Leading the transformation of an enterprise omnichannel contact center — chat, email, and voice in one platform, plus the admin and supervisor tools behind it.
Mitel CX is an exceptionally complex product: multiple communication channels, multiple roles — agent, supervisor, admin — and dense, high-stakes workflows all competing for the same space.
The work has been to take that complexity and make it simpler to use — without losing the depth the product needs.
We rebuilt the platform from the ground up, including a full code rewrite, and reworked the UX so the core jobs are simpler to accomplish: less manual work, less complexity, and a cleaner UI throughout.
The rewrite removed a lot of complexity, but navigation and page count were still heavier than they needed to be. By analysing the real workflows and user flows, I identified where the structure could collapse, and proposed a simplified redesign now being built and rolled out.
The platform was organised around a data-driven approach to interaction status. In practice, different pages corresponded to different statuses of the same interaction: incoming → Queues, picked up → Inbox, resolved → History, grouped by case → Cases. The same information ended up stored in multiple places, and the interface was structured around status tags rather than the natural context of the support workflow.
Shift CX to a user-centered model, where interactions are stored and handled the way an agent naturally would, rather than following rigid system codes. All interactions live in one unified area, with intuitive ways to search, navigate, and manage them.

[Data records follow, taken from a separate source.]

* rhombohedral Y4Ti3SnO14 in R-3m, No. 166: r2SCAN+U crystal elongation from the Wulff construction 1, flatness of the Wulff construction 1.03, Wulff area ratio A_{hkl}/A_total for the dominant form 42 %, mean surface energy of the equilibrium morphology 1.35 J/m², energy of formation of a 5 nm nanocrystal -3.360 eV atom⁻¹, sphericity of the Wulff shape 0.93
* tetragonal Hf3Te2 in I4/mmm, No. 139: r2SCAN+D4 crystal elongation from the Wulff construction 1, flatness of the Wulff construction 6.11, Wulff area ratio A_{hkl}/A_total for the dominant form 74 %, mean surface energy of the equilibrium morphology 0.39 J/m², energy of formation of a 5 nm nanocrystal -0.575 eV atom⁻¹, sphericity of the Wulff shape 0.57
* monoclinic Nb2Te3 in C2/m, No. 12: r2SCAN+rVV10 crystal elongation from the Wulff construction 1.02, flatness of the Wulff construction 2.75, Wulff area ratio A_{hkl}/A_total for the dominant form 55 %, mean surface energy of the equilibrium morphology 0.46 J/m², energy of formation of a 5 nm nanocrystal -0.426 eV atom⁻¹, sphericity of the Wulff shape 0.76
* monoclinic ZrTi5N6 in C2/m, No. 12: r2SCAN meta-GGA crystal elongation from the Wulff construction 1, flatness of the Wulff construction 1.001, mean surface energy of the equilibrium morphology 1.47 J/m², energy of formation of a 5 nm nanocrystal -1.770 eV atom⁻¹, sphericity of the Wulff shape 0.81
* tetragonal Ag2HgSnTe4 in I-42m, No. 121: r2SCAN+rVV10 (remark: with most of the surface rearranged) crystal elongation from the Wulff construction 1, flatness of the Wulff construction 1.14, Wulff area ratio A_{hkl}/A_total for the dominant form 49 %, mean surface energy of the equilibrium morphology 0.36 J/m², energy of formation of a 5 nm nanocrystal -0.044 eV atom⁻¹, sphericity of the Wulff shape 0.93
* trigonal SrCa2O3 in P-3m1, No. 164: r2SCAN meta-GGA crystal elongation from the Wulff construction 1, flatness of the Wulff construction 1, Wulff area ratio A_{hkl}/A_total for the dominant form 100 %, mean surface energy of the equilibrium morphology 0.69 J/m², energy of formation of a 5 nm nanocrystal -3.017 eV atom⁻¹, sphericity of the Wulff shape 0.81
* monoclinic Y7ScO12 in C2/c, No. 15: r2SCAN meta-GGA crystal elongation from the Wulff construction 1.017, flatness of the Wulff construction 1.02, Wulff area ratio A_{hkl}/A_total for the dominant form 51 %, mean surface energy of the equilibrium morphology 1.06 J/m², energy of formation of a 5 nm nanocrystal -3.722 eV atom⁻¹, sphericity of the Wulff shape 0.85
* monoclinic HgCd5O6 in C2/m, No. 12: r2SCAN meta-GGA crystal elongation from the Wulff construction 1.02, flatness of the Wulff construction 1.04, mean surface energy of the equilibrium morphology 0.68 J/m², energy of formation of a 5 nm nanocrystal -1.001 eV atom⁻¹, sphericity of the Wulff shape 0.82
* cubic Mg3CdTe4 in P-43m, No. 215: r2SCAN+rVV10 crystal elongation from the Wulff construction 1, flatness of the Wulff construction 1, Wulff area ratio A_{hkl}/A_total for the dominant form 95 %, mean surface energy of the equilibrium morphology 0.45 J/m², energy of formation of a 5 nm nanocrystal -0.775 eV atom⁻¹, sphericity of the Wulff shape 0.917
* orthorhombic TaW3BeB3 in Pmm2, No. 25: r2SCAN meta-GGA crystal elongation from the Wulff construction 1.02, flatness of the Wulff construction 1.001, Wulff area ratio A_{hkl}/A_total for the dominant form 51 %, mean surface energy of the equilibrium morphology 3.15 J/m², energy of formation of a 5 nm nanocrystal -0.226 eV atom⁻¹, sphericity of the Wulff shape 0.93
* trigonal Ni3O(OH)4 in P-3m1, No. 164: r2SCAN+U crystal elongation from the Wulff construction 1, flatness of the Wulff construction 4.22, Wulff area ratio A_{hkl}/A_total for the dominant form 68 %, mean surface energy of the equilibrium morphology 0.35 J/m², energy of formation of a 5 nm nanocrystal -1.131 eV atom⁻¹, sphericity of the Wulff shape 0.66
* rhombohedral Bi8Te3 in R-3m, No. 166: r2SCAN+D4 crystal elongation from the Wulff construction 1, flatness of the Wulff construction 2.23, Wulff area ratio A_{hkl}/A_total for the dominant form 49 %, mean surface energy of the equilibrium morphology 0.32 J/m², energy of formation of a 5 nm nanocrystal -0.016 eV atom⁻¹, sphericity of the Wulff shape 0.80
* rhombohedral BaNb2O3(PO4)2 in R-3m, No. 166: r2SCAN meta-GGA (remark: with most of the surface rearranged) crystal elongation from the Wulff construction 1, flatness of the Wulff construction 1.53, Wulff area ratio A_{hkl}/A_total for the dominant form 42 %, mean surface energy of the equilibrium morphology 0.79 J/m², energy of formation of a 5 nm nanocrystal -2.750 eV atom⁻¹, sphericity of the Wulff shape 0.88
* cubic Li2MgPb in Fm-3m, No. 225: r2SCAN+rVV10 crystal elongation from the Wulff construction 1, flatness of the Wulff construction 1, mean surface energy of the equilibrium morphology 0.698 J/m², energy of formation of a 5 nm nanocrystal -0.200 eV atom⁻¹, sphericity of the Wulff shape 0.96
* Ti3Zn2Ga in Cmmm: r2SCAN meta-GGA crystal elongation from the Wulff construction 1.12, flatness of the Wulff construction 1.01, mean surface energy of the equilibrium morphology 1.818 J/m², energy of formation of a 5 nm nanocrystal -0.142 eV atom⁻¹, sphericity of the Wulff shape 0.93
* TiCu3 in Pmmn: r2SCAN meta-GGA crystal elongation from the Wulff construction 1.04, flatness of the Wulff construction 1.05, Wulff area ratio A_{hkl}/A_total for the dominant form 29 %, mean surface energy of the equilibrium morphology 1.974 J/m², energy of formation of a 5 nm nanocrystal 0.097 eV atom⁻¹, sphericity of the Wulff shape 0.95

A streamlined information architecture that brings everything together in one place. Fewer pages, less context-switching, and a cleaner, more intuitive structure that supports faster workflows.
A central place to access, organise, and act on every interaction — past, current, queued, or grouped by case. Powerful filtering and grouping replace the old jump between separate sections.
The side menu collapsed from twelve top-level items to seven, with CX Interactions now serving as a single entry point to the unified flow.
Agents can see participants, details, notes, related interactions, and suggestions alongside the main conversation — without ever leaving it. Less context-switching, the customer stays front and centre.
The current phase brings real AI assistance into the agent's workspace. I'm designing how it surfaces during live calls and inside written conversations, with one consistent assist layer across voice, chat, and email.
Agents handle high-stakes interactions in real time. They need help — context, suggested answers, signals about how a conversation is going — but anything that interrupts the call or buries the customer behind AI panels makes the job harder, not easier. The design question is how AI shows up without taking over.
The call is transcribed in real time and sentiment is surfaced alongside it, so the agent (and supervisor) can read the temperature of the conversation as it unfolds, not after the fact.
The assist layer reads the live transcript, connects it to the knowledge base, and offers the agent matching answers and suggested phrasing in the moment — turning "what do I say next" from a manual lookup into a supported decision.
The same idea, applied to written channels: the assist reads the context of the conversation so far and helps the agent compose, respond, and reference the right information — one consistent AI layer across voice, chat, and email.
During this work, Mitel CX was named a Leader in the 2025 Aragon Research Globe for Intelligent Contact Center, won Overall Customer Support Solution of the Year at the 2025 RemoteTech Breakthrough Awards, and received a 2025 Contact Center Technology Award from CUSTOMER Magazine.